George Washington (The First Pesident of The United States)
“He was indeed, in every since of the words, a wise, a good and great man ... it may truly be said, that never did nature and fortune combine more perfectly …” Thus did Thomas Jefferson describe his friend George Washington. One of the most modest and unassuming of men, Washington was nevertheless an imposing figure at the ceremony when he assumed command of the Continental Army. He had previously stated, “I do not think myself equal to the command I am honored with,” and when asked to accept the presidency, he wrote that “the acceptance would be attended with more diffidence and reluctance than I ever experienced before …”
Yet in spite of his self-doubt, he inspired an almost unbelievable degree of trust and confidence - enough, for example, to keep a raged underfed army in the field for eight long years to accomplish the victory that would establish a great nation. When divisive argument constantly disrupted the Constitutional Convention of 1787, the very presence of this man helped to hold the meeting together, and people came to link his name directly to the new Constitution.

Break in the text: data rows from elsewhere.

HSE06 gives AsRhTe [P2$_1$3, no. 198] a theoretical smallest direct gap of 1.401 eV.
HSE06 gives ordered K$_{0.25}$Rb$_{0.75}$ClF [Amm2, no. 38] (+3.6% shear strain between [001] and [100]) (remark: without LO-TO splitting) a highest zone-center phonon frequency of 484 cm⁻¹.
r2SCAN predicts that Br$_5$Cs$_3$RbTl [P1, no. 1] has a shear modulus (Hill average) of 5.51 GPa, a Young's modulus (Hill average) of 14.42 GPa, a highest zone-centre vibration of the computed cell of 90.13 cm⁻¹, an energy of mixing from Cs4TlBr5 and Rb4TlBr5 in the I4 structure of 3.452 meV/atom, a Poisson's ratio (Hill average) of 0.309 and a longitudinal speed of sound in a polycrystal of 2.230 km/s.
PBEsol predicts that AcAlLi$_2$STe$_3$ [Cm, no. 8] has a mean electronic relative permittivity of 8.176 and a long-wavelength refractive index (mean over directions) of 2.859.
PBEsol gives Al$_2$As$_3$Ga [Imm2, no. 44] (at 2 GPa) (remark: without LO-TO splitting) a highest zone-center phonon frequency of 368 cm⁻¹.
HSE06 predicts that Nb3W5 [Cmmm] has a volume of 16.4 Å³ per atom.
LDA predicts that ordered Cd$_{0.25}$Zn$_{0.75}$Se [P$\bar{4}$m2, no. 115] (+1.5% biaxial strain in the (110) plane) has an energy relative to the unstrained cell of 2.373 meV/atom and a mean in-plane stress, positive in tension of 1.074 GPa.
HSE06 predicts that Au$_2$BaMgO$_8$V$_2$ [P$\bar{3}$, no. 147] (on the lattice of BaMgAg2V2O8) (remark: without LO-TO splitting) has a highest zone-center phonon frequency of 922 cm⁻¹.
PET-MAD-S 1.6 (machine-learned potential) predicts that CMo$_2$Nb [Cmcm, no. 63] has a volume of 13.5 Å³ per atom.
r2SCAN gives Al$_3$AsSb$_2$ [Cm, no. 8] a density of 4.067 g/cm³, a mean distance to the nearest neighbour of 2.553 Å, a lattice constant a of 22.08 Å, a lattice constant b of 4.253 Å, a lattice constant c of 7.366 Å and a β of the conventional cell of 109.4 °.
LDA gives C$_2$HfMo$_3$N$_2$ [P3m1, no. 156] a density of states within about 0.2 eV of the Fermi level of 0.351 states/eV per atom.
LDA+SOC gives IrMg$_4$Mn [I422, no. 97] a net magnetic moment of 0.65 μB per atom.
PBEsol predicts that zinc-blende AlN (-1% biaxial strain in the (001) plane) has a theoretical smallest direct gap of 4.081 eV. In experiments on AlN (F-43m), the smallest direct gap is 5.93 eV (film, spectroscopic ellipsometry).
r2SCAN+D3(BJ) predicts that SrMgTi2O6 [Fm-3m] (remark: doubtful) has a hole mass (harmonic mean over directions) of 1.261 m_e.
HSE12s+SOC predicts that C$_4$MoNbW$_2$ [Cmm2, no. 35] has a density of states within about 0.2 eV of the Fermi level of 0.308 states/eV per atom.
rVV10 gives hexagonal Sb$_2$Te [P$\bar{3}$m1, no. 164] (+2% biaxial strain in the (0001) plane) a density of states within about 0.2 eV of the Fermi level of 0.053 states/eV per atom, an energy relative to the unstrained cell of 5.529 meV/atom and a mean in-plane stress, positive in tension of 1.319 GPa.
PET-OMat-S (machine-learned potential) gives AlN$_3$Sc$_2$ [Pmmm, no. 47] a bulk modulus of 208 GPa.
LDA (VWN) gives MoNi$_4$ReTi$_6$ [I4/mmm, no. 139] a density of states within about 0.4 eV of the Fermi level of 1.057 states/eV per atom.
r2SCAN predicts that KRbRuSe2Cl4 [I-4m2] has a mean electron effective mass of 0.75 electron masses.
SevenNet-l3i5 (machine-learned potential) predicts that AgBr$_6$Cs$_2$P [Fm$\bar{3}$m, no. 225] (remark: without LO-TO splitting) has a highest zone-center phonon frequency of 244 cm⁻¹.
r2SCAN predicts that ordered Mg$_{0.5}$Hg$_{0.5}$Se [I$\bar{4}$2d, no. 122] (-2% uniaxial strain along [001]) has an energy relative to the unstrained cell of 0.850 meV/atom and a uniaxial stress, positive in tension of -0.476 GPa.
PBEsol gives NbIrCu4 [F-43m] a Poisson's ratio (Hill average) of 0.311, a longitudinal speed of sound in a polycrystal of 5.484 km/s, a transverse speed of sound in a polycrystal of 2.873 km/s and an elastic Debye temperature of 412.6 K.
HSE06 gives Ba$_2$BiI [R$\bar{3}$m, no. 166] a theoretical smallest direct gap of 1.570 eV and a hole mass (harmonic mean over directions) of 0.555 m_e.
PBEsol gives C$_4$TaZr$_3$ [Pm$\bar{3}$m, no. 221] a density of states within about 0.2 eV of the Fermi level of 0.214 states/eV per atom.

It was almost taken for granted that he would be elected the first president of the United States, and few were surprised when he was chosen unanimously by the first Electoral College. Washington’s first inauguration took place at Federal Hall in New York City on April 30, 1789. “I walk on untrodden ground,” he said as he began his new duties. “There is scarcely any part of my conduct that may not hereafter be drawn into precedent,” Near the end of his term, he began to plan for retirement, but was persuaded to accept reelection. Finally he retired to his beloved Mount Vernon where, as the most honored American, he died on December 14, 1799.